Even for its strongest advocates and those who regularly exercise the rights it grants, the Freedom of Information Act (FOIA) is often reduced to its most-invoked provision: the obligation of federal agencies to produce specific records in response to requests under 5 U.S.C. § 552(a)(3). Though actually obtaining any requested documents often proves to be a protracted process, the persistent requester (and perhaps plaintiff) will find that this provision can be a valuable tool.

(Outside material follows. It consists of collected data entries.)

Compound; System; Method; Mean Born effective charge of nitrogen at right angles to the c axis [e]; Mean Born dynamical charge of N along [0001] or [001] (c axis) [e]
wurtzite GaN co-doped with Ca (4.17% of cation sites) and Zr (4.17% of cation sites); fully relaxed, single Ga44Ca2Zr2N48 SQS; r2SCAN+rVV10; -2.68; -2.83
wurtzite AlN co-doped with Zn (12.5% of cation sites) and Zr (12.5% of cation sites); fully relaxed, single Al36Zn6Zr6N48 SQS; r2SCAN+rVV10; -2.67; -2.86
wurtzite AlN co-doped with Ca (8.33% of cation sites) and Si (8.33% of cation sites); (0001)-oriented film at -2% biaxial strain, single Al40Ca4Si4N48 special quasirandom structure; r2SCAN+rVV10; -2.56; -2.70
wurtzite AlN co-doped with Mg (16.7% of cation sites) and Hf (16.7% of cation sites); (0001)-oriented film at +1% biaxial strain, single Al32Mg8Hf8N48 special quasirandom structure; r2SCAN+rVV10; -2.64; -2.86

First-principles data

Within r2SCAN, from the optical spectrum, TaCoZn2 (space group Fm-3m) is found to have a plasma energy of the free electrons of 3.10 eV. ScAl5N5 (space group P3m1, #156) was studied in r²SCAN, where its formation energy equals -1.53 eV/atom. Within HSE06, CaNiCo2O6 (space group P-31m, #162) (temperature: 300) is found to have a lattice thermal conductivity along c at 300 K by the Boltzmann equation in HSE06 of 9.23 W/(m K). Within r²SCAN, TiPdPb (space group F-43m) is found to have a volume of 20.5 Å³/atom. indium monoantimonide-I was studied in r2SCAN+rVV10, where its volume equals 34.7 Å³/atom. Measurements on it find a volume of 33.98 Å³/atom (diffraction). the orthorhombic tin(II) tungstate(100) surface was studied in r2SCAN+U, where its surface energy equals 0.39 J/m2. Within r²SCAN, CmVO4 (space group P2_1/c, #14) is found to have a formation energy of -3.13 eV/atom. Cu2Ga4Te7 (space group C2, #5) (temperature: 300) was studied in Boltzmann equation in r2SCAN, where its mean lattice thermal conductivity at 300 K by the Boltzmann equation in r2SCAN equals 5.94 W/(m K), its lattice thermal conductivity in its worst direction at 300 K by the Boltzmann equation in r2SCAN equals 5.43 W/(m K), its ratio of the best direction's lattice thermal conductivity to the worst's at 300 K by the Boltzmann equation in r2SCAN equals 1.22, its mean width of the phonons, as a share of their frequency, at 300 K by the Boltzmann equation in r2SCAN equals 1.00 % and its share of the lattice thermal conductivity that is tunnelling between modes at 300 K by the Boltzmann equation in r2SCAN equals 1.32 %.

First-principles data

- GeSi2N4 [Imma]: PBEsol lattice parameter along the a axis 5.584 Å, length of lattice vector b 5.604 Å, cell parameter along the c axis 7.914 Å
- Sc2GeSiO7 [Cm]: r2SCAN (remark: doubtful) m_h* (harmonic average over directions) 2.942 mₑ
- WTa [P2/m], tantalum-site niobium (next to 2 Ta and 6 W), sublattice concentration 1/16: r2SCAN substitution energy 0.06 eV
- AuGa, (001) film, about 13 Å thick, with Zn for the outermost Ga: PBEsol workfunction 4.31 eV
- (1 1 0) InAlN2 surface [P4/mmm], t_film = 4.4 Å: PBEsol VBM depth below vacuum 3.87 eV
- Al2CoIr, (110) film, thickness: approx. 8 Å: PBEsol density of states N(E) averaged over approximately E_F ± 0.2 eV 0.629 states/eV per atom
- (1 1 0) Pt3Cs2S2Se2 surface [Fmm2], t_film = 5.6 Å: PBEsol VBM depth below vacuum 3.45 eV
- Ti8Si7Ge [C2/m], silicon-site arsenic (site 3 of 4), sublattice concentration 1/14: PBEsol substitution energy -0.01 eV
{"formula": "amorphous InGaZnO4", "case": "O atom (bonded to 2 In, 1 Ga and 1 Zn; 2.69 Å from the defect) at an O vacancy holding one H (charge -1; as H on metal; the missing O was bonded to 2 In and 2 Zn; nearest metals In at 2.0 Å, Zn at 2.0 Å, In at 2.5 Å, Zn at 2.8 Å and Ga at 3.6 Å)", "xc": "HSE06 on r²SCAN geometries", "remark": "such values missed their lab check; a learned potential made the glass; it may ionize in a larger cell; metals trap two of the electrons, and in HSE06 such forms are almost never as stable as charge +1", "¹⁷O QCC (C_Q) [MHz]": 4.89}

First-principles data

UHfC2 (space group P4/mmm)
functional: DFT (r2SCAN)
V/N: 14.0 Å³ per atom

CuFeS2 (space group I-42d)
functional: DFT (r2SCAN)
V/N: 18.0 Å³ per atom
experiment: volume = 18.22 Å³/atom (diffraction)

KZn(CO3)F (space group P-6c2)
functional: DFT (r2SCAN)
V/N: 12.9 Å³ per atom
experiment: volume = 13.02 Å³/atom (293 K, diffraction)

Pa2HfIn4 (space group P4/mbm)
functional: DFT (r2SCAN)
V/N: 26.0 Å³ per atom

LaZn2P2 (space group P-3m1)
functional: DFT (r2SCAN)
V/N: 20.1 Å³ per atom

Na7InS3 (space group I4/mmm)
functional: DFT-PBEsol
V/N: 23.5 Å³ per atom

K3TmU3O12 (space group R-3m)
functional: DFT (r2SCAN)
V/N: 16.0 Å³ per atom

Y4Se3S3 (space group R32)
functional: DFT (r2SCAN)
V/N: 27.1 Å³ per atom

Li3SrAlTe4 (space group P-43m)
functional: DFT (r2SCAN)
V/N: 33.4 Å³ per atom

Tl2InCrI6 (space group R-3)
functional: DFT (r2SCAN)
V/N: 40.8 Å³ per atom

CaCl2 (space group Pca21)
functional: DFT (r2SCAN)
V/N: 25.2 Å³ per atom
experiment: CaCl2 (Pnnm): volume = 28.09 Å³/atom (diffraction)

ScRh3HgIn (space group P3m1)
functional: DFT (r2SCAN)
V/N: 16.4 Å³ per atom

K6ZnS4 (space group P63mc)
functional: r²SCAN+rVV10
V/N: 28.2 Å³ per atom

NaCl-type ZrS, spin polarisation off
functional: DFT (r2SCAN)
V/N: 17.8 Å³ per atom
experiment: ZrS (P4/nmm): volume = 19.88 Å³/atom (diffraction)

LiClO2 (space group P42/ncm)
functional: r²SCAN+rVV10
V/N: 13.7 Å³ per atom
experiment: volume = 14.35 Å³/atom (293 K, diffraction)

Ba2SnP2F2 (space group P-4m2)
functional: BEEF-vdW
V/N: 24.8 Å³ per atom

Computed values

TiMo5 in P-3m1 / HSE06 / calculated energy gap 0.00 eV
In2Al2SbAs3 in Cm / HSE06 / calculated energy gap 1.05 eV
Zn2OSe in I-42d / HSE06 / calculated energy gap 1.76 eV
AlLaAgIn in F-43m, at the lattice parameters of MgLaAgIn / r²SCAN / calculated energy gap 0.00 eV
Computed values

HSE06 ΔSCF on r2SCAN geometries run on amorphous-phase InGaZnO₄, O atom (of a hydroxyl; neighbours Zn at 2.04 Å (which has 4 O), In at 2.10 Å (4 O); H at 0.992 Å; 0.99 Å from the defect) at interstitial H (charge -1; as a hydroxyl; nearest metals Zn at 2.6 Å, Ga at 2.7 Å, In at 2.7 Å, Zn at 2.8 Å and Ga at 2.8 Å) (remark: a learned potential made the glass; metals trap two of the electrons, and in HSE06 such forms are almost never as stable as charge +1; without the cell's charged background, about 0.2 eV higher per unit of positive charge) finished: core-level O 1s binding-energy shift (relative to its element's mean in the defect-free film) = 0.80 eV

First-principles data

Ni₂HfMg (Fm-3m); r2SCAN meta-GGA; interband ε_2 at 0.5 eV: 87; interband ε_2 at 0.75 eV: 27; interband ε_2 at 1 eV: 8.8; interband ε_2 at 1.25 eV: 5.2; interband ε_2 at 1.5 eV: 4.6; interband ε_2 at 2 eV: 9.5
Ta7Nb9 (Pm-3m); r2SCAN meta-GGA; 450 nm reflectance: 50 %; 550 nm reflectance: 45 %; 633 nm reflectance: 49 %; 650 nm reflectance: 53 %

{"compound": "crystalline Hf3AlC4 on HfO2, interfacial oxygen 7 nm⁻²", "method": "DFT (r2SCAN)", "remark": "a learned potential made the glass; this method failed its lab check", "effective workfunction Φ_eff [eV]": 3.756}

Computed values

MnP-type FeP (No. 62) by r2SCAN with spin-orbit coupling in second variation -> orbital magnetic moment of the most magnetic atom (r2SCAN) 0.017 μB
EuAu₂Al₂ (No. 129) by DFT-r2SCAN -> bulk modulus K 89 GPa
NaSr₂BrO₆ (No. 12) by DFT-r2SCAN -> magnetic moment per atom 0.00 μ_B/atom
NaNi₂O₄ (No. 11) by DFT-r2SCAN (remark: the magnetic order is undecided) -> maximum atomic magnetic moment μ_max 0.81 μB, magnetisation μ0M 0.15 T, E(lowest non-FM order) − E(FM) 0.0 meV per magnetic atom
Pt₆CuBe (No. 225) by DFT-r2SCAN -> ΔHf -0.20 eV/atom
AgV₃S₆ (No. 157) by DFT-PBEsol -> density ρ 4.06 g/cm3, electronic DOS g(EF) 0.37 per eV per atom
NiGa₂ (No. 225) by DFT-r2SCAN -> cell volume per atom 14.8 Å³ per atom
LuScAs₂ (No. 115) by DFT-r2SCAN -> elastic shear modulus 10 GPa, elastic modulus 29 GPa
NaCo₄O₈ (No. 87) by DFT-r2SCAN (remark: the magnetic order is undecided) -> maximum atomic magnetic moment μ_max 0.51 μB, magnetisation μ0M 0.00 T, absolute value of the spin polarization at EF 0.0 %, E(lowest non-FM order) − E(FM) -1 meV per magnetic atom
(PSCl₃)(SCl₃)(PCl₆) (No. 143) by r2SCAN+D4 -> magnetic moment per atom 0.00 μ_B/atom
Li₂ZnO₂ (No. 43) by r2SCANh -> theoretical smallest valence-to-conduction band separation at the same k-point 3.99 eV, density ρ 3.82 g/cm3, energy relative to the most stable decomposition products 42 meV atom⁻¹
Li₂FeTe₂ (No. 72) by r2SCAN+rVV10 -> E(lowest non-FM order) − E(FM) -54 meV per magnetic atom
NaSrP (No. 194) by LAK -> ΔHf -0.88 eV/atom
Mn10Ir16P3 (P4/mmm) by DFT-r2SCAN (remark: the magnetic order is undecided) -> magnetic moment per atom 0.00 μ_B/atom
Co₄BP (No. 174) by DFT-r2SCAN -> ΔHf -0.23 eV/atom
Cu2Fe2SeS3 (C2) by r2SCAN+rVV10 -> ΔHf -0.48 eV/atom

First-principles data

alpha-quartz SiO₂, C_O defect, ground-state structure at each charge state q / DFT-HSE06 (remark: energies and stresses disagree on it; not checked against measurements) / pressure coefficient of the transition level's height above the valence band (-1/-2): -45 meV/GPa / pressure coefficient of the transition level's depth below the conduction band (-1/-2): 150 meV/GPa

First-principles data

| crystal | space group | system | method | result |
|---|---|---|---|---|
| PbSe2 | I4/mcm | at 1.5 GPa | GFN1-xTB (tight binding) | cell volume per atom 23.0 A^3/atom |
| BeCd3Te4 | P3m1 | - | PBEsol | frequency of the lowest Γ-point optical mode (negative values denote imaginary frequencies) 23.33 cm⁻¹ |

Task: estimate the HSE06@PBE result for La5YO9 (P3m1).
Answer: calculated direct band gap 5.782 eV

Task: estimate the r2SCANh result for SrTeO3 (P21/m) (on the lattice of BaTeO3).
Answer: calculated direct band gap 3.503 eV

Q: What does PBE give for a 2D form of ordered W$_{0.5}$Mo$_{0.5}$O$_{3}$?
A: The calculated direct band gap is 2.078 eV.

Task: estimate the optB88-vdW result for Cs2NaAlCl6 (Fm-3m).
Answer: calculated direct band gap 3.953 eV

But this is not the only way FOIA makes government documents available to the public. FOIA also requires agencies to proactively publish in the Federal Register, or make available in an electronic “reading room,” certain categories of documents under §§ 552(a)(1) and (2), respectively. The reading room provision covers adjudication opinions, guidance, manuals, records released to requesters under (a)(3), records likely to be the subject of future requests, and records that have been requested at least three times. In its recent decision in Citizens for Responsibility in Washington v. U.S. Department of Justice (“CREW”), No. 16-5110 (Jan. 31, 2017), the United States Court of Appeals for the District of Columbia Circuit made clear that FOIA’s reading room provision contemplates far-reaching remedies for the plaintiff demonstrating its violation, and that it too can serve as a powerful vehicle for effecting government transparency.

The plaintiffs in CREW requested that the Department of Justice make opinions of the Office of Legal Counsel available under FOIA’s reading room provision, suing for broad relief when DOJ refused. The plaintiffs sought to subject DOJ to a prospective injunction, creating an affirmative obligation to disclose documents, including those not yet in existence, to the public at large. But neither CREW nor DOJ believed that such relief was available under FOIA, so CREW had sued under the Administrative Procedure Act’s catch-all provision for judicial review of agency action instead of under FOIA.

The D.C. Circuit disagreed with that premise, holding that courts maintain their “broad equitable authority,” including “wide latitude” to fashion remedies, under FOIA. Reviewing its precedent, the court found that a district court thus has authority to issue a prospective injunction incorporating an affirmative obligation to disclose documents. While it found that it would be impermissible for such an injunction to require disclosure to the public, as CREW had requested, the court saw no issue with requiring disclosure to a particular plaintiff—who is then free to disseminate the documents.

The court did offer a few words of caution, noting that it had not, of course, reached the merits and decided whether CREW was in fact entitled to an injunction with the above characteristics. It also warned that it “expect[ed] that only a rare instance of agency delinquency in meeting its duties under the reading-room provision” will warrant such an injunction.

The crucial question of when a prospective injunction with an affirmative obligation to disclose is actually available is thus unanswered. But the decision in CREW affirms, in principle, that FOIA embodies a strong policy of government transparency—and provides citizens with the tools to make this ideal a reality.